Alison Flood, The Observer
“The Booker prize-winning Irish novelist might, somewhat bizarrely, go a little overboard on the descriptions of characters’ head shapes – variously like a shoe box, a peanut shell and a cottage loaf – but Banville has largely perfected Chandler’s much-mimicked, seldom-bettered knack for similes and one-liners (“around here there are days in high summer when the sun works on you like a gorilla peeling a banana”).”
Mark Lawson, The Guardian
“What Banville, through Black, brings to Chandler is perhaps an enhanced literary sensibility. His Marlowe is alert to nuances of language, delighted when the name of Mrs Langrishe is accidentally recorded in a message as “Mrs Languish”, and thrilled when an interrogatee uses the word “milksop”, which he has previously only ever seen written down. On another occasion, when the private eye gives his name, the response from the witness is “Like the playwright?”, followed up with some apposite lines from Doctor Faustus.”
Janet Maslin, The New York Times
“Left to keep writing in his comfort zone, Mr. Black might never have set scenes in Barney’s Beanery or a movie theater playing the Marx Brothers … But if his Americanese sometimes flounders, he makes a point of being true to the ugly situations behind the pretty facades: those cigarette girls who have no future, the Latinos who are treated as disposable, the harsh mockery of homosexuals — all of which figure in the story.”
Mark Anderson, London’s Evening Standard
“Black seems determined not to let the reader forget that this is a pastiche. The theatricality of it all is a leitmotif: “The room had the look of a stage set”; “the events of the past half-minute or so, seen from a certain angle, would have looked as comical, and as grotesque, as a Charlie Chaplin routine.” It’s as if he’s deliberately flirting with parody.”
Christopher Taylor, LRB
“Most of the time, as you’d expect of an estate-authorised production, he plays it pretty straight, and an abundance of phrases like ‘his flinty blue eyes seeming to look into my very soul’ gives a strong impression that he thinks of the project as a disposable bit of slumming.

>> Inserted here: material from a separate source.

from the bottom)", "r²SCAN+rVV10": 18.44, "rev-vdW-DF2": 21.59, "optB86b-vdW": 20.57, "LDA": 26.31}, {"member": "MoSe₂", "r²SCAN+rVV10": 15.13, "rev-vdW-DF2": 17.4, "optB86b-vdW": 16.81, "LDA": 20.42}, {"member": "WSSe (Se–W–S from the bottom)", "r²SCAN+rVV10": 14.37, "rev-vdW-DF2": 16.53, "optB86b-vdW": 15.94, "LDA": 19.24}, {"member": "WSSe (S–W–Se from the bottom)", "r²SCAN+rVV10": 17.3, "rev-vdW-DF2": 20.04, "optB86b-vdW": 19.09, "LDA": 23.55}], "agreement": {"margin": 0.3, "all methods": {"on_each_member's_sign": {"agree": 8, "disagree": 0}, "on_each_pair's_order": {"agree": 24, "disagree": 1, "too_close_to_tell": 3}}, "rev-vdW-DF2 against r²SCAN+rVV10": {"on_each_member's_sign": {"agree": 8, "disagree": 0}, "on_each_pair's_order": {"agree": 24, "disagree": 0, "too_close_to_tell": 4}, "mean_difference": 2.83, "mean_absolute_difference_as_percent_of_the_mean_size": 16.6, "mean_absolute_difference_in_changes_between_members_as_percent_of_their_mean_size": 23.9}, "optB86b-vdW against r²SCAN+rVV10": {"on_each_member's_sign": {"agree": 8, "disagree": 0}, "on_each_pair's_order": {"agree": 24, "disagree": 0, "too_close_to_tell": 4}, "mean_difference": 2.01, "mean_absolute_difference_as_percent_of_the_mean_size": 11.8, "mean_absolute_difference_in_changes_between_members_as_percent_of_their_mean_size": 17.6}, "LDA against r²SCAN+rVV10": {"on_each_member's_sign": {"agree": 8, "disagree": 0}, "on_each_pair's_order": {"agree": 26, "disagree": 1, "too_close_to_tell": 1}, "mean_difference": 6.58, "mean_absolute_difference_as_percent_of_the_mean_size": 38.5, "mean_absolute_difference_in_changes_between_members_as_percent_of_their_mean_size": 63.4}}}, {"quantity": "the binding energy, in meV/Å²", "methods_and_checks": ["Plane-wave PAW DFT in VASP, for free-standing layers with static nuclei, each in its method's own structure. Any values in HSE06 or the RPA are instead single points on the r²SCAN+rVV10 structures. Each layer's type of structure is assumed, and it may never have been made in that form. r²SCAN+rVV10's steps are 10% off measured ones in bilayers and 20% in thicker stacks, for BN and dichalcogenides. It puts MoS₂'s above those of WS₂, MoSe₂ and WSe₂, where the one study of all four puts it lowest. Barriers, binding energies and gaps weren't checked against measurements, and the one wall's width that was is 51% too large."], "members": [{"member": "H-MoSTe (S–Mo–Te from the bottom)", "r²SCAN+rVV10": 22.23, "rev-vdW-DF2": 23.57, "optB86b-vdW": 25.94, "LDA": 14.79}, {"member": "H-WSTe (S–W–Te from the bottom)", "r²SCAN+rVV10": 21.97, "rev-vdW-DF2": 23.09, "optB86b-vdW": 25.46, "LDA": 13.97}, {"member": "H-WSTe (Te–W–S from the bottom)", "r²SCAN+rVV10": 22.07, "rev-vdW-DF2": 23.5, "optB86b-vdW": 25.66, "LDA": 13.78}, {"member": "MoSSe (Se–Mo–S from the bottom)", "r²SCAN+rVV10": 21.16, "rev-vdW-DF2": 22.41, "optB86b-vdW": 24.77, "LDA": 12.76}, {"member": "MoSSe (S–Mo–Se from the bottom)", "r²SCAN+rVV10": 21.82, "rev-vdW-DF2": 23.17, "optB86b-vdW": 25.56, "LDA": 13.96}, {"member": "MoSe₂", "r²SCAN+rVV10": 21.2, "rev-vdW-DF2": 22.48, "optB86b-vdW": 24.84, "LDA": 13.07}, {"member": "WSSe (Se–W–S from the bottom)", "r²SCAN+rVV10": 21.25, "rev-vdW-DF2": 22.35, "optB86b-vdW": 24.7, "LDA": 12.57}, {"member": "WSSe (S–W–Se from the bottom)", "r²SCAN+rVV10": 21.64, "rev-vdW-DF2": 22.76, "optB86b-vdW": 25.15, "LDA": 13.25}], "agreement": {"margin": 0.1, "all methods": {"on_each_member's_sign": {"agree": 8, "disagree": 0}, "on_each_pair's_order": {"agree": 21, "disagree": 2, "too_close_to_tell": 5}}, "rev-vdW-DF2 against r²SCAN+rVV10": {"on_each_member's_sign": {"agree": 8, "disagree": 0}, "on_each_pair's_order": {"agree": 22, "disagree": 0, "too_close_to_tell": 6}, "mean_difference": 1.25, "mean_absolute_difference_as_percent_of_the_mean_size": 5.8, "mean_absolute_difference_in_changes_between_members_as_percent_of_their_mean_size": 29.3}, "optB86b-vdW against r²SCAN+rVV10": {"on_each_member's_sign": {"agree": 8, "disagree": 0}, "on_each_pair's_order": {"agree": 22, "disagree": 0, "too_close_to_tell": 6}, "mean_difference": 3.59, "mean_absolute_difference_as_percent_of_the_mean_size": 16.6, "mean_absolute_difference_in_changes_between_members_as_percent_of_their_mean_size": 25.0}, "LDA against r²SCAN+rVV10": {"on_each_member's_sign": {"agree": 8, "disagree": 0}, "on_each_pair's_order": {"agree": 22, "disagree": 1, "too_close_to_tell": 5}, "mean_difference": -8.15, "mean_absolute_difference_as_percent_of_the_mean_size": 37.6, "mean_absolute_difference_in_changes_between_members_as_percent_of_their_mean_size": 89.6}}}, {"quantity": "the spacing in the lower hollow, in Å", "methods_and_checks": ["Plane-wave PAW DFT in VASP, for free-standing layers with static nuclei, each in its method's own structure. Any values in HSE06 or the RPA are instead single points on the r²SCAN+rVV10 structures. Each layer's type of structure is assumed, and it may never have been made in that form. r²SCAN+rVV10's steps are 10% off measured ones in bilayers and 20% in thicker stacks, for BN and dichalcogenides. It puts MoS₂'s above those of WS₂, MoSe₂ and WSe₂, where the one study of all four puts it lowest. Barriers, binding energies and gaps weren't checked against measurements, and the one wall's width that was is 51% too large."], "members": [{"member": "H-MoSTe (S–Mo–Te from the bottom)", "r²SCAN+rVV10": 3.093, "rev-vdW-DF2": 2.995, "optB86b-vdW": 3.01, "LDA": 2.858}, {"member": "H-WSTe (S–W–Te from the bottom)", "r²SCAN+rVV10": 3.12, "rev-vdW-DF2": 3.022, "optB86b-vdW": 3.04, "LDA": 2.896}, {"member": "H-WSTe (Te–W–S from the bottom)", "r²SCAN+rVV10": 3.448, "rev-vdW-DF2": 3.326, "optB86b-vdW": 3.336, "LDA": 3.217}, {"member": "MoSSe (Se–Mo–S from the bottom)", "r²SCAN+rVV10": 3.282, "rev-vdW-DF2": 3.182, "optB86b-vdW": 3.194, "LDA": 3.066}, {"member": "MoSSe (S–Mo–Se from the bottom)", "r²SCAN+rVV10": 3.142, "rev-vdW-DF2": 3.037, "optB86b-vdW": 3.053, "LDA": 2.904}, {"member": "MoSe₂", "r²SCAN+rVV10": 3.256, "rev-vdW-DF2": 3.157, "optB86b-vdW": 3.17, "LDA": 3.037}, {"member": "WSSe (Se–W–S from the bottom)", "r²SCAN+rVV10": 3.299, "rev-vdW-DF2": 3.194, "optB86b-vdW": 3.207, "LDA": 3.083}, {"member": "WSSe (S–W–Se from the bottom)", "r²SCAN+rVV10": 3.167, "rev-vdW-DF2": 3.066, "optB86b-vdW": 3.084, "LDA": 2.941}], "agreement": {"margin": 0.005, "all methods": {"on_each_member's_sign": {"agree": 8, "disagree": 0}, "on_each_pair's_order": {"agree": 28, "disagree": 0}}, "rev-vdW-DF2 against r²SCAN+rVV10": {"on_each_member's_sign": {"agree": 8, "disagree": 0}, "on_each_pair's_order": {"agree": 28, "disagree": 0}, "mean_difference": -0.103, "mean_absolute_difference_as_percent_of_the_mean_size": 3.2, "mean_absolute_difference_in_changes_between_members_as_percent_of_their_mean_size": 5.7}, "optB86b-vdW against r²SCAN+rVV10": {"on_each_member's_sign": {"agree": 8, "disagree": 0}, "on_each_pair's_order": {"agree": 28, "disagree": 0}, "mean_difference": -0.0891, "mean_absolute_difference_as_percent_of_the_mean_size": 2.8, "mean_absolute_difference_in_changes_between_members_as_percent_of_their_mean_size": 7.4}, "LDA against r²SCAN+rVV10": {"on_each_member's_sign": {"agree": 8, "disagree": 0}, "on_each_pair's_order": {"agree": 28, "disagree": 0}, "mean_difference": -0.226, "mean_absolute_difference_as_percent_of_the_mean_size": 7.0, "mean_absolute_difference_in_changes_between_members_as_percent_of_their_mean_size": 7.4}}}, {"quantity": "the gap in the hollow that is lower in r²SCAN+rVV10, in eV", "methods_and_checks": ["Plane-wave PAW DFT in VASP, for free-standing layers with static nuclei, each in its method's own structure. Any values in HSE06 or the RPA are instead single points on the r²SCAN+rVV10 structures. Each layer's type of structure is assumed, and it may never have been made in that form. r²SCAN+rVV10's steps are 10% off measured ones in bilayers and 20% in thicker stacks, for BN and dichalcogenides. It puts MoS₂'s above those of WS₂, MoSe₂ and WSe₂, where the one study of all four puts it lowest. Barriers, binding energies and gaps weren't checked against measurements, and the one wall's width that was is 51% too large."], "members": [{"member": "H-MoSTe (S–Mo–Te from the bottom)", "r²SCAN+rVV10": 0.549, "rev-vdW-DF2": 0.39, "rev-vdW-DF2 with spin–orbit coupling": 0.377, "optB86b-vdW": 0.41, "LDA": 0.278, "HSE06": 0.881}, {"member": "H-WSTe (S–W–Te from the bottom)", "r²SCAN+rVV10": 0.794, "rev-vdW-DF2": 0.613, "rev-vdW-DF2 with spin–orbit coupling": 0.526, "optB86b-vdW": 0.636, "LDA": 0.5, "HSE06": 1.143}, {"member": "H-WSTe (Te–W–S from the bottom)", "r²SCAN+rVV10": 0.542, "rev-vdW-DF2": 0.675, "rev-vdW-DF2 with spin–orbit coupling": 0.61, "optB86b-vdW": 0.683, "LDA": 0.828, "HSE06": 0.862}, {"member": "MoSSe (Se–Mo–S from the bottom)", "r²SCAN+rVV10": 1.301, "rev-vdW-DF2": 1.208, "rev-vdW-DF2 with spin–orbit coupling": 1.192, "optB86b-vdW": 1.227, "LDA": 1.179, "HSE06": 1.692}, {"member": "MoSSe (S–Mo–Se from the bottom)", "r²SCAN+rVV10": 0.842, "rev-vdW-DF2": 0.811, "rev-vdW-DF2 with spin–orbit coupling": 0.794, "optB86b-vdW": 0.836, "LDA": 0.829, "HSE06": 1.192}, {"member": "MoSe₂", "r²SCAN+rVV10": 1.352, "rev-vdW-DF2": 1.181, "rev-vdW-DF2 with spin–orbit coupling": 1.159, "optB86b-vdW": 1.206, "LDA": 1.111, "HSE06": 1.753}, {"member": "WSSe (Se–W–S from the bottom)", "r²SCAN+rVV10": 1.342, "rev-vdW-DF2": 1.199, "rev-vdW-DF2 with spin–orbit coupling": 1.117, "optB86b-vdW": 1.214, "LDA": 1.199, "HSE06": 1.751}, {"member": "WSSe (S–W–Se from the bottom)", "r²SCAN+rVV10": 1.122, "rev-vdW-DF2": 1.075, "rev-vdW-DF2 with spin–orbit coupling": 1.01, "optB86b-vdW": 1.104, "LDA": 1.042, "HSE06": 1.487}], "agreement": {"margin": 0.02, "all methods": {"on_each_member's_sign": {"agree": 8, "disagree": 0}, "on_each_pair's_order": {"agree": 22, "disagree": 4, "too_close_to_tell": 2}}, "rev-vdW-DF2 against r²SCAN+rVV10": {"on_each_member's_sign": {"agree": 8, "disagree": 0}, "on_each_pair's_order": {"agree": 23, "disagree": 2, "too_close_to_tell": 3}, "mean_difference": -0.0865, "mean_absolute_difference_as_percent_of_the_mean_size": 12.2, "mean_absolute_difference_in_changes_between_members_as_percent_of_their_mean_size": 28.7}, "rev-vdW-DF2 with spin–orbit coupling against r²SCAN+rVV10": {"on_each_member's_sign": {"agree": 8, "disagree": 0}, "on_each_pair's_order": {"agree": 23, "disagree": 3, "too_close_to_tell": 2}, "mean_difference": -0.132, "mean_absolute_difference_as_percent_of_the_mean_size": 15.2, "mean_absolute_difference_in_changes_between_members_as_percent_of_their_mean_size": 31.0}, "optB86b-vdW against r²SCAN+rVV10": {"on_each_member's_sign": {"agree": 8, "disagree": 0}, "on_each_pair's_order": {"agree": 23, "disagree": 2, "too_close_to_tell": 3}, "mean_difference": -0.066, "mean_absolute_difference_as_percent_of_the_mean_size": 10.3, "mean_absolute_difference_in_changes_between_members_as_percent_of_their_mean_size": 28.1}, "LDA against r²SCAN+rVV10": {"on_each_member's_sign": {"agree": 8, "disagree": 0}, "on_each_pair's_order": {"agree": 22, "disagree": 2, "too_close_to_tell": 4}, "mean_difference": -0.11, "mean_absolute_difference_as_percent_of_the_mean_size": 18.5, "mean_absolute_difference_in_changes_between_members_as_percent_of_their_mean_size": 51.2}, "HSE06 against r²SCAN+rVV10": {"on_each_member's_sign": {"agree": 8, "disagree": 0}, "on_each_pair's_order": {"agree": 26, "disagree": 0, "too_close_to_tell": 2}, "mean_difference": 0.365, "mean_absolute_difference_as_percent_of_the_mean_size": 37.2, "mean_absolute_difference_in_changes_between_members_as_percent_of_their_mean_size": 9.7}}}]}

If so, fair enough: it’s not easy to imagine what a period-correct, saleable yet artistically weighty Chandler pastiche would look like, or why Banville would want to take the time to write one. All the same, what we get is an eccentric performance which makes it hard not to wonder if he hasn’t overestimated his powers as a straight-up storyteller.”
David L. Ulin, The L.A. Times
“Chandler’s true stylistic brilliance is that out of his experience of Los Angeles, he built a world both heightened and authentic; “down these mean streets,” he tells us, “a man must go who is not himself mean, who is neither tarnished nor afraid.” That’s the key to Marlowe, his relationship to these streets, and the failure of this novel is that it never pierces its own surfaces to evoke the city underneath.
Olen Steinhauer, The New York Times
“Despite the loyalty to Chandler that Black displays here, by the end of The Black-Eyed Blonde there’s an odd emptiness. Not merely the existential emptiness of the noir novel, where the hero is left, as always, alone, but a deeper emptiness, a suggestion that literary style has triumphed over content, leaving a hollowed-out place where the emotion should have been … Am I being a killjoy? Probably, because despite my complaints I found The Black-Eyed Blonde entertaining, and any fan of Chandler’s work is going to enjoy it.”
Marcel Berlins, The Times
“It develops with the appropriate mix of killing, corruption, lust and cynicism. So far, so Chandler. But the dialogue isn’t snappy enough, our hero thinks too deeply and Black’s prose is too polished. A good read, but not quite Marlowe.”